There is no way to tell whether either of these responses is because you yourself put the idea out there and it's been digested by the relevant community. Surely this happens sometimes, but sometimes ideas just happen to be in the air, and it doesn't matter anyhow because there is nothing you can do. There is never anything to be gained by bringing it up to the journal editor who simply cannot be put into a "he said, she said" type of situation with respect to you and her reviewers. The main point is that if you had submitted the paper earlier, the reviewers would not have been able to respond that way. That is, if the idea was good enough to get accepted to a conference, or if noted scholars in the field encourage you to publish it after you share it, then you should submit it to a journal as soon as possible.
Finally, if/when you find the above happening to you, take some solace in the fact that the individuation of ideas is very slippery. In the majority of cases, the paper published by someone else in the interregnum is different enough from your own paper that you buck it up and rewrite the thing, differentiating your view from the other person's. With respect to "everyone already knows that" you just have to double down on showing how people's published views are inconsistent with the idea you are putting forward. This usually works, sometimes you are out of luck though (my ratio when this kind of thing happens seems to be from thee to one to four to one chance of the paper ever getting published).
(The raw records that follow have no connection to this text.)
Crystal  Space group  Case  Method  Remark  Result
Ga3O3(PO4)  R3m  Li on Ga's site, in the growth that favours it most  ML-r2SCAN with HSE06 band edges  further charges may be stable  formation energy (EF = Eg/2) 2.70 eV
ZrO2–La2O3–Nb2O5 glass (76.5 mol% ZrO2, 13.6 mol% La2O3, 9.9 mol% Nb2O5)  -  -  ML-r2SCAN with HSE06's shift  a learned potential made the glass; this method failed a lab check  estimated optical gap E_opt from Tauc extrapolation 4.64 eV
monoclinic AlH6I3N2  C2/m, monoclinic  -  ML-G0W0 with spin-orbit coupling  -  estimated VBM–CBM gap 4.43 eV
tetragonal Ca2MnP3Ru4  P-4m2, tetragonal  -  ML-DFT (r2SCAN)  -  estimated VBM–CBM gap 0.00 eV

Approximate values from a learned model for materials that may not exist:

When ZnSe/Zn0.4375Mg0.5625S0.6875Te0.3125 on GaAs(001) is calculated with ML-HSE06 + spin-orbit coupling (remark: this method failed a lab check), the E<sub>v</sub>(first layer) - E<sub>v</sub>(second layer) is -0.20 eV.

We ran ML-HSE06 + spin-orbit coupling on an In<sub>0.125</sub>Ga<sub>0.875</sub>As<sub>0.1875</sub>Sb<sub>0.8125</sub>/In<sub>0.4375</sub>Al<sub>0.5</sub>Ga<sub>0.0625</sub>As heterostructure, (001) orientation, at the in-plane lattice constant of InAs (remark: this method failed a lab check) and found that its E<sub>v</sub>(first layer) - E<sub>v</sub>(second layer) is 0.64 eV.

When Zn0.4375Mg0.5625S0.5625Te0.4375/Al0.4375Ga0.5625Sb on GaAs0.4375Sb0.5625(001) is calculated with ML-HSE06 + spin-orbit coupling (remark: this method failed a lab check), the E<sub>v</sub>(first layer) - E<sub>v</sub>(second layer) is -1.57 eV.

We ran ML-HSE06 + spin-orbit coupling on a Zn<sub>0.75</sub>Mg<sub>0.25</sub>S<sub>0.625</sub>Se<sub>0.375</sub>/In<sub>0.125</sub>Al<sub>0.4375</sub>Ga<sub>0.4375</sub>P heterostructure, (001) orientation, at the in-plane lattice constant of GaAs (remark: this method failed a lab check) and found that its E<sub>v</sub>(first layer) - E<sub>v</sub>(second layer) is -0.84 eV.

I think I get hit by this thing worse than most people because after my dissertation I had for over a decade a weird neurotic fear that I was going to run out of ideas. As a result I always wanted to have three or four that I hadn't submitted yet but that wouldn't be too much work to submit. So with respect to some ideas, the length of time between presenting them publicly and publishing them has been from five to fifteen years. But given how quickly things develop and how small are the relevant intellectual communities, even three years is plenty of time for the unfolding of Spirit to get ahead of you in the irritating way where a rejection notice cites someone else for making an idea you might have had first. So again, my advice is not to let this happen. Especially if you don't have tenure, work very hard to get over whatever psychological motivations you might have for not getting your papers out to journals (these kinds of self-defeating psychological motivations with respect to publication are interesting in their own right).